## EXERCISE REQUIREMENTS
All lines below containing "sheet" are to be listed.

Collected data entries
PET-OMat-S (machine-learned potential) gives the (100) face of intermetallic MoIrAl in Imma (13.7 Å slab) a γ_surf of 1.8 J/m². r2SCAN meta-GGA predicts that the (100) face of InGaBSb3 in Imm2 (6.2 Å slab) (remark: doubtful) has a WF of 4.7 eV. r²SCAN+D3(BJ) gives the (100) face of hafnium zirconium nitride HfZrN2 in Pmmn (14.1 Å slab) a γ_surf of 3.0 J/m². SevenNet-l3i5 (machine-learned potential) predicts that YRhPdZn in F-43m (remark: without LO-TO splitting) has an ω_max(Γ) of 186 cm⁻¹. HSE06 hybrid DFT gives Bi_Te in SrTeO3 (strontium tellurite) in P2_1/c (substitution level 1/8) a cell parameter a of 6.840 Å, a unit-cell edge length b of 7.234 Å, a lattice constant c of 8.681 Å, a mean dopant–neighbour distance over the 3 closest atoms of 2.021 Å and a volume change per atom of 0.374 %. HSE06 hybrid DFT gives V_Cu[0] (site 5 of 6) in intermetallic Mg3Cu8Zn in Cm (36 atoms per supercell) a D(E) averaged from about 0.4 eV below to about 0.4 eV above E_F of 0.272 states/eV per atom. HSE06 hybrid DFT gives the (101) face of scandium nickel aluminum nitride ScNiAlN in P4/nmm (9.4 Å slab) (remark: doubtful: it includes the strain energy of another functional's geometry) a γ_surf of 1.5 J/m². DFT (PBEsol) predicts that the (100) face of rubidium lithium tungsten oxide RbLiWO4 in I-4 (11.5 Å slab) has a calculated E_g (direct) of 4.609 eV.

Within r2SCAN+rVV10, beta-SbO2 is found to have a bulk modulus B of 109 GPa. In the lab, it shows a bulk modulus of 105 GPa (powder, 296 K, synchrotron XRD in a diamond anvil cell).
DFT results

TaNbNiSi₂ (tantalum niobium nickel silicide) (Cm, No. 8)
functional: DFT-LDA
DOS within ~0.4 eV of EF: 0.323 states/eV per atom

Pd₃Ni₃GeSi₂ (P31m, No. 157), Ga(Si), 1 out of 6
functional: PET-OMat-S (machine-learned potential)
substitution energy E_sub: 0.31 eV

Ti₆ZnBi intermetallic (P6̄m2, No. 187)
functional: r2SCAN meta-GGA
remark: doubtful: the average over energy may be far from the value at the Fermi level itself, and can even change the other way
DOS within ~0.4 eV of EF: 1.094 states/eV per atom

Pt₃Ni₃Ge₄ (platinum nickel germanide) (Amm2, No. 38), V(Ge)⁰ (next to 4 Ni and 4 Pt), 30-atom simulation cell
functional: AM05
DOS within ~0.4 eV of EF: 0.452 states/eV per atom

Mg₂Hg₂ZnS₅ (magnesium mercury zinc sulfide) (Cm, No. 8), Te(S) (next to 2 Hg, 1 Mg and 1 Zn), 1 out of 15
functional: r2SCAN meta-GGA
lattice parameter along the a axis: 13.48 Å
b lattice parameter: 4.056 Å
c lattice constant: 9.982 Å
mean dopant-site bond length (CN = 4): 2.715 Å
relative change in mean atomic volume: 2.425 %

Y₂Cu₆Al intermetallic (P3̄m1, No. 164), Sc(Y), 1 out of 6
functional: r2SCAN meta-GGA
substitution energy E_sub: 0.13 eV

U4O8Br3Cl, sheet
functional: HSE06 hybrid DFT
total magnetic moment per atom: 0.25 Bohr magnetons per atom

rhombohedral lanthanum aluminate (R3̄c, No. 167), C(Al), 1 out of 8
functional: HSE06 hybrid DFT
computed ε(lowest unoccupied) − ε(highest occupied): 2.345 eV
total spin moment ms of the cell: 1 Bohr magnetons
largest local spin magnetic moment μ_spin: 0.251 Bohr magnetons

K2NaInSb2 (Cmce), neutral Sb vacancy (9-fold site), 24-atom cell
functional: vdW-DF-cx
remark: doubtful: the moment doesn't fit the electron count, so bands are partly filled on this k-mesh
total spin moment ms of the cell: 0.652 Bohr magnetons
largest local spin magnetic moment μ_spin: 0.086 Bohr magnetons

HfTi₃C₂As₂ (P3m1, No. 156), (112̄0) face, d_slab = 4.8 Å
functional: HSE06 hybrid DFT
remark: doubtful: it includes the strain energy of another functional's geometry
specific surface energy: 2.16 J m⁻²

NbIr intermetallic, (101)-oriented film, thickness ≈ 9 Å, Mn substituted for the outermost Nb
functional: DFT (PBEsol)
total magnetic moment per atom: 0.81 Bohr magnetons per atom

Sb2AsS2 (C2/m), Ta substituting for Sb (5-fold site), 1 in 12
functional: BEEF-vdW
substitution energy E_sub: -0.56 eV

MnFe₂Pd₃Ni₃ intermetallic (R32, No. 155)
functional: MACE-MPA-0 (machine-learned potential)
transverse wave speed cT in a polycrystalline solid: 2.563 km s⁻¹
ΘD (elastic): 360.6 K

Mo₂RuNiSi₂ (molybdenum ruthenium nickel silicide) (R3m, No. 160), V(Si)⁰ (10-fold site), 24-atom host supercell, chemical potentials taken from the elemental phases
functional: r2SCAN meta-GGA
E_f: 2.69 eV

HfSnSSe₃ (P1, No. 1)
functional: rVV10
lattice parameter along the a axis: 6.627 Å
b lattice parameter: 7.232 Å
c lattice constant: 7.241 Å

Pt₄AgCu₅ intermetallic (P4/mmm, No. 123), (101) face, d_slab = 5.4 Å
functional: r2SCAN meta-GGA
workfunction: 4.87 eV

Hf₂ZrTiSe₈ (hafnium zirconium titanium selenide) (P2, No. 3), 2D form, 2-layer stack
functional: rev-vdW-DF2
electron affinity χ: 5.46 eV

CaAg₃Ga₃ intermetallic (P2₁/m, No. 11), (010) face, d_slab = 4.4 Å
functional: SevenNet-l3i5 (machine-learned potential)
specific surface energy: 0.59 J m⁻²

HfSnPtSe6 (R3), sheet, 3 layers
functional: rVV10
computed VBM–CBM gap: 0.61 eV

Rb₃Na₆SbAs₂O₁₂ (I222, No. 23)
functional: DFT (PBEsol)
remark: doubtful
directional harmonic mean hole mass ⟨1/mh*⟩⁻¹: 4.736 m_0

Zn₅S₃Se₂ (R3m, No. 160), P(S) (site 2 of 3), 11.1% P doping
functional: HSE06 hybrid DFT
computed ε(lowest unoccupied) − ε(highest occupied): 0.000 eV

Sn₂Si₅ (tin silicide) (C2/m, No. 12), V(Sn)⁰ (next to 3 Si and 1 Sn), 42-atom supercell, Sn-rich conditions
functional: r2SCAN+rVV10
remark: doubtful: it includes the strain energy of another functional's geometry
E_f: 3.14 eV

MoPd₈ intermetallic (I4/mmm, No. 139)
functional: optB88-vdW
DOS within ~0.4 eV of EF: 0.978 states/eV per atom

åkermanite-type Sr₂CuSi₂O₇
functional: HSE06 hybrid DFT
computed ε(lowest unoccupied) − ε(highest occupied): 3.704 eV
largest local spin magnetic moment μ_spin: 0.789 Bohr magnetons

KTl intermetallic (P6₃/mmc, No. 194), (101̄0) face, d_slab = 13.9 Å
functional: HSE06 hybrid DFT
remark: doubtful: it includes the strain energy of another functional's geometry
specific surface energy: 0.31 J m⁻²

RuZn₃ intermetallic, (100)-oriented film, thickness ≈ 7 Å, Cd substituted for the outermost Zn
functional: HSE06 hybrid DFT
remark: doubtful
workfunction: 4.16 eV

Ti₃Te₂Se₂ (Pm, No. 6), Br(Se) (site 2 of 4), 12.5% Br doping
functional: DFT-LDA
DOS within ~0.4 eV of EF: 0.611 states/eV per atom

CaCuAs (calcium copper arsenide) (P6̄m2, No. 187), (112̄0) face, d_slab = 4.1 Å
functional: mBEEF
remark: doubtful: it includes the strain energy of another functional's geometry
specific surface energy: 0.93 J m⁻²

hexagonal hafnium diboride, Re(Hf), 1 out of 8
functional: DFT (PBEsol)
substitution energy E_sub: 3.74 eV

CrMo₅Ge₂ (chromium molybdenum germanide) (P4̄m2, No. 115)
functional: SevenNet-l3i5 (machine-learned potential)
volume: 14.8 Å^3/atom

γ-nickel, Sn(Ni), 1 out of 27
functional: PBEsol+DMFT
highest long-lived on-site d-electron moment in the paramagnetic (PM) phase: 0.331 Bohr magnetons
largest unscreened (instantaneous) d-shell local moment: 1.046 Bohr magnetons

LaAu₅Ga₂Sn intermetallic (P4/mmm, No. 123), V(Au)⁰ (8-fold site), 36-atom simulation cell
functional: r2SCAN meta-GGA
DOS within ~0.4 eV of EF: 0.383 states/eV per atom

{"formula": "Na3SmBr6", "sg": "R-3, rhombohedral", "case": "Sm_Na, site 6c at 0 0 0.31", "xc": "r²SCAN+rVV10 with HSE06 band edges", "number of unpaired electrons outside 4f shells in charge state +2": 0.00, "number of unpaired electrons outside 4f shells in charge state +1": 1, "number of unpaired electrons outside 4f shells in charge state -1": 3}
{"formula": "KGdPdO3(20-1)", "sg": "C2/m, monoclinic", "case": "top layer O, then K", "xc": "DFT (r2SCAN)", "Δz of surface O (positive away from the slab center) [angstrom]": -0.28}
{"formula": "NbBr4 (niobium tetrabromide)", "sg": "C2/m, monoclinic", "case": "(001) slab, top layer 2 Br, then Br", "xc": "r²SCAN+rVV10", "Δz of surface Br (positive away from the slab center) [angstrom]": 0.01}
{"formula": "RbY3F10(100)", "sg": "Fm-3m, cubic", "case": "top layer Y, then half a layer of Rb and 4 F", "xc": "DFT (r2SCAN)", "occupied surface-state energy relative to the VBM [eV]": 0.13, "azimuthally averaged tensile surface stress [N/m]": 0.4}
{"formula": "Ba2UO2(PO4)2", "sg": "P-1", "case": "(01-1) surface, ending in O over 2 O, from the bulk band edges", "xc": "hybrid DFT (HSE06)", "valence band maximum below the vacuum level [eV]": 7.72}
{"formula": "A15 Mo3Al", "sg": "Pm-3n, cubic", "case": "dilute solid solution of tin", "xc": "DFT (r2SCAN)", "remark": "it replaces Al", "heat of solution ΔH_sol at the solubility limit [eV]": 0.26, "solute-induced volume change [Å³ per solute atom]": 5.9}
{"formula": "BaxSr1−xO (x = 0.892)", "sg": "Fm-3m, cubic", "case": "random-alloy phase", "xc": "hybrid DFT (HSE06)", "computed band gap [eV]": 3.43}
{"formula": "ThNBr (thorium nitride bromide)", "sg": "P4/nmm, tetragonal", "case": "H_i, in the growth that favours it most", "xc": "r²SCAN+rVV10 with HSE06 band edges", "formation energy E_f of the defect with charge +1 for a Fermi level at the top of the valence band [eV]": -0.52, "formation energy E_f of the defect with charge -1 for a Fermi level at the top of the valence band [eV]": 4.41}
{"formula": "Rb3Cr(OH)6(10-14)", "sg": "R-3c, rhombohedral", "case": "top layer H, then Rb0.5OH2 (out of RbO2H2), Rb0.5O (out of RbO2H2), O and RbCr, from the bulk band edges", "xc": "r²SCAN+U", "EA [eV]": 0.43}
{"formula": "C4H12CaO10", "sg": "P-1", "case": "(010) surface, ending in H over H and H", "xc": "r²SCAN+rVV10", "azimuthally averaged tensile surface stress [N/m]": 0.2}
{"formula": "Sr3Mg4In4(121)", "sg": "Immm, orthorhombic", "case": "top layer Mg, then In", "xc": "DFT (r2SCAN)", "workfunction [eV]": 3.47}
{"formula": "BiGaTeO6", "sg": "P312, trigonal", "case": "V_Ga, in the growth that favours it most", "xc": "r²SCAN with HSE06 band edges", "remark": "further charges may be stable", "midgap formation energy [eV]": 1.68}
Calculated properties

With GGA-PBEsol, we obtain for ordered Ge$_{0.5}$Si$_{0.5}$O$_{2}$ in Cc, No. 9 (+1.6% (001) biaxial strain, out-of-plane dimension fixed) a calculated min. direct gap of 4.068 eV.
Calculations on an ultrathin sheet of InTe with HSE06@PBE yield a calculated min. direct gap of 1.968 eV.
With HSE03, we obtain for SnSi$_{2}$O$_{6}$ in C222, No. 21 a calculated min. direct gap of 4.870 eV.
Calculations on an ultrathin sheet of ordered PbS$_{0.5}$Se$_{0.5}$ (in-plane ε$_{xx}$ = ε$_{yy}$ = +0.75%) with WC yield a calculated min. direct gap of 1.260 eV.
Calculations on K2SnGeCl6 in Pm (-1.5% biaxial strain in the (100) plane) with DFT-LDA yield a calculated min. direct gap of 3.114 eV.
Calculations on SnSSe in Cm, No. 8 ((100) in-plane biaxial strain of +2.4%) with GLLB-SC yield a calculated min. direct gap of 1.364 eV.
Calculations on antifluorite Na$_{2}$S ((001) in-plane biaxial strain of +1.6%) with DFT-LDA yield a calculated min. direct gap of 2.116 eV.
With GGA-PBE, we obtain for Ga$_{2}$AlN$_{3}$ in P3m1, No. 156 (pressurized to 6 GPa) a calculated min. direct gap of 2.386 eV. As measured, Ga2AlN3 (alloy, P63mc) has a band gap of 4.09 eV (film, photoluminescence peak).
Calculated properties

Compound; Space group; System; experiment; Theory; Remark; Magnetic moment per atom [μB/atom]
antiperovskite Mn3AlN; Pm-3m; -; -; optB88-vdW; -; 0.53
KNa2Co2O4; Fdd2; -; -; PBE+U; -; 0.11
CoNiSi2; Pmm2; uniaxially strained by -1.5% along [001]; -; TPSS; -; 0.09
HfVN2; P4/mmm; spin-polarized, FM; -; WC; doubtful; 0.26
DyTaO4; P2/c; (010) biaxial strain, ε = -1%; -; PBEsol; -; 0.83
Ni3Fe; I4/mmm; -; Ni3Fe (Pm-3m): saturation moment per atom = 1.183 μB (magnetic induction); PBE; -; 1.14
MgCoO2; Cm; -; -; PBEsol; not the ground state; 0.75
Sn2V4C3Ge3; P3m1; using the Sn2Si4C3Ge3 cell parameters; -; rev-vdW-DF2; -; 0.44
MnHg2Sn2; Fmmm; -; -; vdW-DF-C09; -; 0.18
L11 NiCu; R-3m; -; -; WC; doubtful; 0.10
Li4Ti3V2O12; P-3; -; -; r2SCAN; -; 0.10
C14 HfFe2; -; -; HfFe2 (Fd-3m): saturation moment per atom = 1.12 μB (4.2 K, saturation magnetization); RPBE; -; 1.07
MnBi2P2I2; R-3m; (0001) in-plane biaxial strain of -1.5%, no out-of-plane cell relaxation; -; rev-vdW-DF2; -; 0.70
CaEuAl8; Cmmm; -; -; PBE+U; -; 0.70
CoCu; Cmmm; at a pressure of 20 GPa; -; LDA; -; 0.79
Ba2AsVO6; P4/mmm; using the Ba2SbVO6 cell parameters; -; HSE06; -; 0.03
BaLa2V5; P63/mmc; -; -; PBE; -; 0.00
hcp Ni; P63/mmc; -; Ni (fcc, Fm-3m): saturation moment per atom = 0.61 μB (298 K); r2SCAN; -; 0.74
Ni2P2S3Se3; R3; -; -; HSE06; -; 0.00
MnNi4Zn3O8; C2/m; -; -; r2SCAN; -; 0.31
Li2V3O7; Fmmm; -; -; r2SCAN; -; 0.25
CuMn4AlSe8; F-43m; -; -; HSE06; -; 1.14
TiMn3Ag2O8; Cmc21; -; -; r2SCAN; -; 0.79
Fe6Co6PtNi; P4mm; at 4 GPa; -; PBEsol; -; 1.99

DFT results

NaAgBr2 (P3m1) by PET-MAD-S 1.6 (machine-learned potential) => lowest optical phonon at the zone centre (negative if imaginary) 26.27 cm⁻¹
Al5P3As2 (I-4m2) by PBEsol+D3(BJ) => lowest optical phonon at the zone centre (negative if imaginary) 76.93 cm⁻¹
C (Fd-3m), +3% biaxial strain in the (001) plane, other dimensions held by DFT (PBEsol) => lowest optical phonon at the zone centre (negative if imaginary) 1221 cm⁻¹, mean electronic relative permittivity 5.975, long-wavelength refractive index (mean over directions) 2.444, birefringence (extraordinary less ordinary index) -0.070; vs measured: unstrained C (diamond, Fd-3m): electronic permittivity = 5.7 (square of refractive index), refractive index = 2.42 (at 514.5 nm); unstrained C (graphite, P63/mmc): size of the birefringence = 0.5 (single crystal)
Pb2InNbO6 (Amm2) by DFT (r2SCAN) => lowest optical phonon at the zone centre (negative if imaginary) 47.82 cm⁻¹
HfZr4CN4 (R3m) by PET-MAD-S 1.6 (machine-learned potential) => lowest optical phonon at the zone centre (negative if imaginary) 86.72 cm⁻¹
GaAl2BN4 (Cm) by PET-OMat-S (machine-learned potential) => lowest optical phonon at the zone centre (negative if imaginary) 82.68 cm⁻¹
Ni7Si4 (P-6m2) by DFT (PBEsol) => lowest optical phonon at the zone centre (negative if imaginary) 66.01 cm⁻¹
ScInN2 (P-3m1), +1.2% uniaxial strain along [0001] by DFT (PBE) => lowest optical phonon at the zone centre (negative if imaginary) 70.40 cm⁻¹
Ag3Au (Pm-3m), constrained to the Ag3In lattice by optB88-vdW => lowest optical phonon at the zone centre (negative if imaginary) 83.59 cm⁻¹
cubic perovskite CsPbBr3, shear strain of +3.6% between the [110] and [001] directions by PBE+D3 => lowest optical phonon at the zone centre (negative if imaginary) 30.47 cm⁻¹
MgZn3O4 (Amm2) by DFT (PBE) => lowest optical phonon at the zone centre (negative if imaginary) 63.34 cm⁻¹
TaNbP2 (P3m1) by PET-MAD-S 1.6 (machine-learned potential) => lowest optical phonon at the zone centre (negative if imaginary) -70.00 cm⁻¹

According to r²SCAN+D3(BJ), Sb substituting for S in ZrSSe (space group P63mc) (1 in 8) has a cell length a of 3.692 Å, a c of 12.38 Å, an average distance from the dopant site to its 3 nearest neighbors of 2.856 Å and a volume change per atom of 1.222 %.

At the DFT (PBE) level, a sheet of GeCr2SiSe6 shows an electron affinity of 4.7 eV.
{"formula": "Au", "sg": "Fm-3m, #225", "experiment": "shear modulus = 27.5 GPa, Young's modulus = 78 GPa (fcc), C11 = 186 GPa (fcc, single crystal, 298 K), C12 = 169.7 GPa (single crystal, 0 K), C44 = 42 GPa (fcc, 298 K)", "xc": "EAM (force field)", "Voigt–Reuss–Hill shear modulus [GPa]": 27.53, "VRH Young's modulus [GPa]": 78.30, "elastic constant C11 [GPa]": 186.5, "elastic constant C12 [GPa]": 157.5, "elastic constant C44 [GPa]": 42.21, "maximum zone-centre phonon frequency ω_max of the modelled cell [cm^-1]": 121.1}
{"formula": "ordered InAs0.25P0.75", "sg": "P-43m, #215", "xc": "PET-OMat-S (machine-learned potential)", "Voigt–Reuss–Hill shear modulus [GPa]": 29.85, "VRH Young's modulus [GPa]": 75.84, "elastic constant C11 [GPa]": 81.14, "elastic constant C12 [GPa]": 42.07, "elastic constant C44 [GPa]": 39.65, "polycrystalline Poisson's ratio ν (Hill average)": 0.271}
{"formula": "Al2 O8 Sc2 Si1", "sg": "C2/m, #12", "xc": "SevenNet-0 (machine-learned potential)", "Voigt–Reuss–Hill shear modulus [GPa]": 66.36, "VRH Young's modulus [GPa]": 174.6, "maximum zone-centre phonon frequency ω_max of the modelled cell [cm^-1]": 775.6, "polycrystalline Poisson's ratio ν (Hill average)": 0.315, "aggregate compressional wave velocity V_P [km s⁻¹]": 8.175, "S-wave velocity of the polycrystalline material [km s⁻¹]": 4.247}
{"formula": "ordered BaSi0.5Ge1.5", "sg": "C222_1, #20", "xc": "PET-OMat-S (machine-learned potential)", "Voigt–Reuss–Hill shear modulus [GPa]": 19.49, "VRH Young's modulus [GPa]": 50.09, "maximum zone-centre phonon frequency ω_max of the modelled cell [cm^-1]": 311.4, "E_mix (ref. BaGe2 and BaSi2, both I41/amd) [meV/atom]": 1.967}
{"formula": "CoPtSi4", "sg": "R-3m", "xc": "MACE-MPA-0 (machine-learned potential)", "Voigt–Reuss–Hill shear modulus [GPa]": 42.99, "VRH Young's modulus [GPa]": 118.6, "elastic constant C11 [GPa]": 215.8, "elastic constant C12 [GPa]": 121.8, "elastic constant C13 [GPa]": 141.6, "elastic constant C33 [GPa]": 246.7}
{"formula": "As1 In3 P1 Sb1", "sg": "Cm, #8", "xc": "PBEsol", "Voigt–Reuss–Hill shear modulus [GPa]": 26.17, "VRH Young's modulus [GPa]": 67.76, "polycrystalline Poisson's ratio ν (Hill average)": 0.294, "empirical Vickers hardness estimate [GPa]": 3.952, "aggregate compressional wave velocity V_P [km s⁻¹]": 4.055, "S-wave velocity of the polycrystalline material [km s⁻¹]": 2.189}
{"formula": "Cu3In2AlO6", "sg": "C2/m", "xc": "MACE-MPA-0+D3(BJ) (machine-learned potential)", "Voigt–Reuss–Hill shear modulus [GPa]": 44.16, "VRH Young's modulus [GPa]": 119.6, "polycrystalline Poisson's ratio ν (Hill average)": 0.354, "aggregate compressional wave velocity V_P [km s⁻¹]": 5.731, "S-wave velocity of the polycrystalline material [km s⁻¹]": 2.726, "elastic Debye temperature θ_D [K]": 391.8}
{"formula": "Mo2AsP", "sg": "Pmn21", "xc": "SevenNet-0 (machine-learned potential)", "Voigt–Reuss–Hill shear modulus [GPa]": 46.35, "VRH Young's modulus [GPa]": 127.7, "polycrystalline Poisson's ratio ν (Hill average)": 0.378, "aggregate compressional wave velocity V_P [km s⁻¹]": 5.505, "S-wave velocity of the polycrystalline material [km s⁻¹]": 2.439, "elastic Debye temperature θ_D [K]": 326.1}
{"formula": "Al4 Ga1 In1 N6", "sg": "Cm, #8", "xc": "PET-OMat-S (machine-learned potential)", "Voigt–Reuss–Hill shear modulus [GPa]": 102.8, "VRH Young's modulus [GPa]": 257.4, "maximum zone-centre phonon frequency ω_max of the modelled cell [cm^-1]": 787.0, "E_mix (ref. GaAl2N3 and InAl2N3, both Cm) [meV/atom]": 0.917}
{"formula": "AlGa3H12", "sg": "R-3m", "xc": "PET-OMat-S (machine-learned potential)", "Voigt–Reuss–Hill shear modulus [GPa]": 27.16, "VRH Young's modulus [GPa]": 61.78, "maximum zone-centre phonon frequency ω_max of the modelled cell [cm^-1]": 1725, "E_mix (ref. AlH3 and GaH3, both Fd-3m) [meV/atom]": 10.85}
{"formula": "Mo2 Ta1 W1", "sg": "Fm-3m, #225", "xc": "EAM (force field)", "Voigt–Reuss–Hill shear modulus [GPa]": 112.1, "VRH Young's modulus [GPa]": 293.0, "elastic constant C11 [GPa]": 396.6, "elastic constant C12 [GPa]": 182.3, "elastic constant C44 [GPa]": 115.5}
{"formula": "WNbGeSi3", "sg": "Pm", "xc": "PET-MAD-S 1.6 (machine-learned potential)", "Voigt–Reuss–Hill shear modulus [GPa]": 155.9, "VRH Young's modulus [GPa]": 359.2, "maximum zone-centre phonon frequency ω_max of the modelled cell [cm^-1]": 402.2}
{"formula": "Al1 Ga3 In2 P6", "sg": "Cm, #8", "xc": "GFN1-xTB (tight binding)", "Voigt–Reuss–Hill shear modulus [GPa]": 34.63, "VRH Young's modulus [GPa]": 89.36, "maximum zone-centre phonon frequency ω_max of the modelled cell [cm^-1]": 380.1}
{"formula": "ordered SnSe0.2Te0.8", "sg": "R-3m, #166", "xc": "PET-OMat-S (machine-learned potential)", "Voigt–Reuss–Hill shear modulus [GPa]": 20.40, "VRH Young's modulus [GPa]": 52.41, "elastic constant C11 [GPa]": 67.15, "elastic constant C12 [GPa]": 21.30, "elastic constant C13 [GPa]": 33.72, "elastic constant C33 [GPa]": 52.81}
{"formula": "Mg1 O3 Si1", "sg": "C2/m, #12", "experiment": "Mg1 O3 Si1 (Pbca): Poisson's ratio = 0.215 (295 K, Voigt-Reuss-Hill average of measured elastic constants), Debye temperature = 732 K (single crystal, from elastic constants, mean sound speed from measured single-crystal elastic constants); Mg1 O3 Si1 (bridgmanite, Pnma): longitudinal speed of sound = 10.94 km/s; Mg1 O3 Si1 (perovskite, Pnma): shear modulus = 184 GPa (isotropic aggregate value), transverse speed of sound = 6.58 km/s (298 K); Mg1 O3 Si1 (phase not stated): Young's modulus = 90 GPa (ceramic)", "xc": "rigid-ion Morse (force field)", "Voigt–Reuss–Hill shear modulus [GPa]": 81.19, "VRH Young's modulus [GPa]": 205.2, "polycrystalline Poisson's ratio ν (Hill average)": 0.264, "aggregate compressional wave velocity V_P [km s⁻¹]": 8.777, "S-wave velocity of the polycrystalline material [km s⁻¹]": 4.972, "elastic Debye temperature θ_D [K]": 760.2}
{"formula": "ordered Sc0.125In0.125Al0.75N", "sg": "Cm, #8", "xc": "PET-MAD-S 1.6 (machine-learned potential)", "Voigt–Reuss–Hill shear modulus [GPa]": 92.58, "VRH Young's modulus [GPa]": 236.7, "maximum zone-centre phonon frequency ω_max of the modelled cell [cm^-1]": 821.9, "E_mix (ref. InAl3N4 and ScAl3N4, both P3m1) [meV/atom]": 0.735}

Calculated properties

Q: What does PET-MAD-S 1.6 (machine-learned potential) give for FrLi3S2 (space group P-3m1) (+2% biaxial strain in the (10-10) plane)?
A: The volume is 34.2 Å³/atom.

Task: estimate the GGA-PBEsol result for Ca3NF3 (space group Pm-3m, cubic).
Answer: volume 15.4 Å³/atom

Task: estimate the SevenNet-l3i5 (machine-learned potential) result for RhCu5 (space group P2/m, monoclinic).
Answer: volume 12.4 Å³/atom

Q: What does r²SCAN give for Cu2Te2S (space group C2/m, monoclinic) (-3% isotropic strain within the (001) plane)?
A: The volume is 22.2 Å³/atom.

## ANSWER BOX
U4O8Br3Cl, sheet
HfSnPtSe6 (R3), sheet, 3 layers
Calculations on an ultrathin sheet of InTe with HSE06@PBE yield a calculated min. direct gap of 1.968 eV.
Calculations on an ultrathin sheet of ordered PbS$_{0.5}$Se$_{0.5}$ (in-plane ε$_{xx}$ = ε$_{yy}$ = +0.75%) with WC yield a calculated min. direct gap of 1.260 eV.
At the DFT (PBE) level, a sheet of GeCr2SiSe6 shows an electron affinity of 4.7 eV.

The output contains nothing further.